-- TEXT SHOWN follows --

[Python-Dev] My summary of the scandir (PEP 471)

Tue Jul 1 15:00:32 CEST 2014

Thanks for spinning this off to (hopefully) finished the discussion. I
agree it's nearly time to update the PEP.

> @Ben: it's time to update your PEP to complete it with this
> discussion! IMO DirEntry must be as simple as possible and portable:
>
> - os.scandir(str)
> - DirEntry.lstat_result object only available on Windows, same result
> than os.lstat()
> - DirEntry.fullname(): os.path.join(directory, DirEntry.name), where
> directory would be an hidden attribute of DirEntry

I'm quite strongly against this, and I think it's actually the worst
of both worlds. It is not as good an API because:

(a) it doesn't call stat for you (on POSIX), so you have to check an
attribute and call scandir manually if you need it, turning what
should be one line of code into four. Your proposal above was kind of
how I had it originally, where you had to do extra tests and call
scandir manually if you needed it (see
https://mail.python.org/pipermail/python-dev/2013-May/126119.html)

-- TEXT SHOWN concluded --

> _TRY IT_: In the quoted proposal in the scandir message, on which system alone would the DirEntry.lstat_result object be available?

-- COLLECTED MATERIAL follows --

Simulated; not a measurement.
{"material": "amorphous Zn₆₂W₂₀Ge₁₈ oxide", "nominal_atomic_percent": {"Ge": 6.98, "O": 61.24, "W": 7.75, "Zn": 24.03}, "how_its_cells_were_made": "The learned potential PET-MAD-S 1.6 cooled 6 melts of about 101 atoms (starting temperature 2200 to 2700 K) at 47 to 59 K/ps, with its pressure corrected to DFT's, to 45% of their starting temperature, and then to 300 K in a few ps. VASP, in r²SCAN+rVV10 without spin, then relaxed each glass's atoms and volume at 0 K. Springs kept the hot anions from pairing. So fast a quench leaves more disorder than a real glass has, and the composition may really crystallise or unmix.", "cell": "Number 4 of 6. One cell's values scatter about the glass's.", "atoms_in_the_cell": {"Ge": 7, "O": 63, "W": 8, "Zn": 25}, "structure": {"method": "A learned potential's quench, last relaxed in r²SCAN+rVV10 by our DFT code.", "cubic_cell_side_angstrom": 11.117, "positions_angstrom": {"Ge": [[3.76, 10.38, 6.74], [10.41, 1.85, 2.19], [2.88, 1.23, 4.61], [0.8, 10.59, 3.51], [3.02, 3.81, 10.43], [3.56, 5.77, 3.36], [2.88, 6.27, 6.8]], "O": [[8.49, 4.53, 3.85], [1.55, 1.05, 10.41], [0.55, 0.53, 2.06], [4.45, 7.04, 6.85], [6.74, 2.91, 8.39], [6.39, 6.09, 4.97], [10.15, 2.83, 9.45], [7.85, 5.49, 7.13], [5.88, 5.88, 9.16], [2.75, 7.62, 1.06], [3.23, 5.59, 10.58], [8.14, 7.36, 2.61], [2.33, 7.1, 8.45], [4.27, 8.22, 9.94], [10.75, 8.67, 8.45], [10.39, 5.5, 7.91], [9.26, 7.0, 5.36], [0.75, 6.64, 10.53], [4.52, 0.41, 10.07], [3.54, 9.31, 5.4], [5.73, 3.1, 6.01], [8.76, 2.85, 6.48], [2.25, 4.81, 7.49], [4.4, 3.5, 9.39], [4.85, 4.62, 3.02], [3.25, 2.96, 0.82], [2.47, 2.92, 4.63], [1.31, 2.12, 7.58], [3.42, 5.42, 5.13], [10.69, 0.37, 8.57], [9.0, 5.01, 1.1], [1.36, 0.33, 4.94], [5.46, 9.59, 1.9], [0.15, 4.3, 5.23], [3.38, 10.59, 0.78], [7.25, 1.12, 4.96], [6.24, 3.86, 0.22], [0.15, 3.32, 2.04], [7.23, 7.99, 7.5], [9.18, 7.53, 10.21], [1.55, 8.97, 10.22], [9.77, 1.62, 3.8], [9.9, 10.07, 10.8], [5.26, 9.87, 7.56], [6.72, 8.63, 4.96], [1.4, 3.63, 9.84], [9.22, 1.74, 0.9], [1.46, 7.22, 6.04], [2.08, 5.41, 2.56], [5.61, 1.39, 1.54], [10.71, 6.17, 3.01], [3.93, 0.86, 6.01], [2.47, 10.24, 7.92], [3.32, 0.79, 3.02], [10.89, 8.19, 1.18], [8.17, 4.56, 9.66], [1.81, 9.25, 3.05], [3.92, 7.48, 3.49], [6.81, 10.73, 10.82], [8.3, 10.24, 2.48], [10.49, 9.75, 3.98], [8.83, 10.21, 6.08], [7.1, 0.58, 7.57]], "W": [[0.5, 1.78, 9.11], [6.18, 4.18, 9.57], [10.65, 8.51, 10.43], [2.75, 7.38, 10.39], [7.61, 6.88, 6.04], [5.25, 11.01, 0.69], [7.1, 2.04, 6.45], [9.03, 5.77, 2.68]], "Zn": [[8.5, 11.03, 0.7], [4.93, 7.91, 5.14], [9.05, 3.46, 11.05], [2.12, 8.24, 4.59], [9.7, 3.27, 4.8], [2.39, 1.23, 1.32], [2.71, 10.61, 9.9], [5.25, 4.53, 4.98], [8.8, 6.28, 8.89], [1.39, 8.65, 7.74], [0.87, 5.35, 8.98], [7.02, 9.86, 6.53], [8.9, 11.02, 4.34], [9.68, 8.82, 2.5], [5.94, 0.13, 8.93], [9.93, 10.13, 7.5], [0.94, 6.61, 1.51], [10.88, 6.03, 6.06], [9.22, 3.9, 8.04], [5.4, 7.72, 8.4], [3.51, 9.08, 2.16], [1.67, 3.48, 6.28], [6.92, 9.0, 3.07], [1.16, 3.97, 3.52], [5.0, 3.28, 1.63]]}}, "density": {"method": "The volume that VASP's r²SCAN+rVV10 gave after the learned potential's quench.", "known_error": "It was 4% from the measured density (root mean square) in 45 oxide glasses and dense films.", "g_per_cm3": 5.59}, "thermal_conductivity": {"method": "Calculated by the harmonic theory of Allen and Feldman, in r²SCAN+rVV10 without spin, by our plane-wave PAW DFT code. That relaxed the cell's atoms again at its volume, to 0.003 eV/Å, and found its force constants by perturbation theory, at 500 eV and Γ. They were interpolated to 4×4×4 wavevectors, with the long-ranged forces of the Born charges. A mode's diffusivity sums its couplings to the others by the heat flux, and we gave that sum's delta function a Gaussian's standard deviation of 0.96 meV, which is four spacings of the lower half of the modes. The modes have Bose–Einstein statistics, and the structure is frozen at every temperature. Anharmonicity, the long free paths of sound waves, any electrons' heat and a film's interfaces are left out.", "known_error": "It usually reads low, and it failed its check on films. For about 55 bulk oxide glasses at room temperature, it gave a median 0.8 of the measured value, and 0.65 to 1.1 for eight in ten. About a quarter of those were measured as diffusivities, which we multiplied by our own heat capacities. For 19 oxide and nitride films the median was 0.8 too, but that range was 0.5 to 1.6, and it predicted the changes between one laboratory's films no better than assuming none. In–Zn and In–Ga–Zn oxides read 0.45 to 0.75, and no oxide of Hf or Zr could be checked. Other temperatures are nearly unchecked, and the cold values can be much lower still, as Si₃N₄'s was at 100 K.", "at_300_k_w_per_m_k": 0.575, "along_x_y_and_z_at_300_k_w_per_m_k": [0.544, 0.573, 0.609], "by_temperature_w_per_m_k": {"100 K": 0.356, "150 K": 0.447, "200 K": 0.506, "250 K": 0.546, "300 K": 0.575, "400 K": 0.613, "500 K": 0.634, "600 K": 0.647}}, "dielectric_response": {"method": "Perturbation theory in r²SCAN+rVV10 by our DFT code, on a shifted 2×2×2 mesh, with the ions' part from the harmonic modes at Γ. One soft mode can dominate that part in a cell.", "known_error": "These weren't themselves checked against measurements. In 356 oxide cells both constants were a median 2% above those of a method in VASP, whose static constant erred by about 25% against measured oxides. That one was 1.6 to 1.8 times too high for five of nine films with much La or Zr, and only 0.4 to 0.6 of the four highest measured constants, those of Nb₂O₅, SrTa₂O₆, LaLuO₃ and a bismuth borate.", "electronic_dielectric_constant": 3.62, "static_dielectric_constant": 12.0, "mean_born_charges_e": {"Ge": 3.31, "O": -1.9, "W": 5.13, "Zn": 2.23}}, "run_times": ["r²SCAN+rVV10 relaxation, perturbation theory with a field and Allen–Feldman sums in our DFT code (103 atoms): 860 s on 16 vCPUs (AMD EPYC)."]}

-- COLLECTED MATERIAL concluded --

> _TASK RESULT_: Windows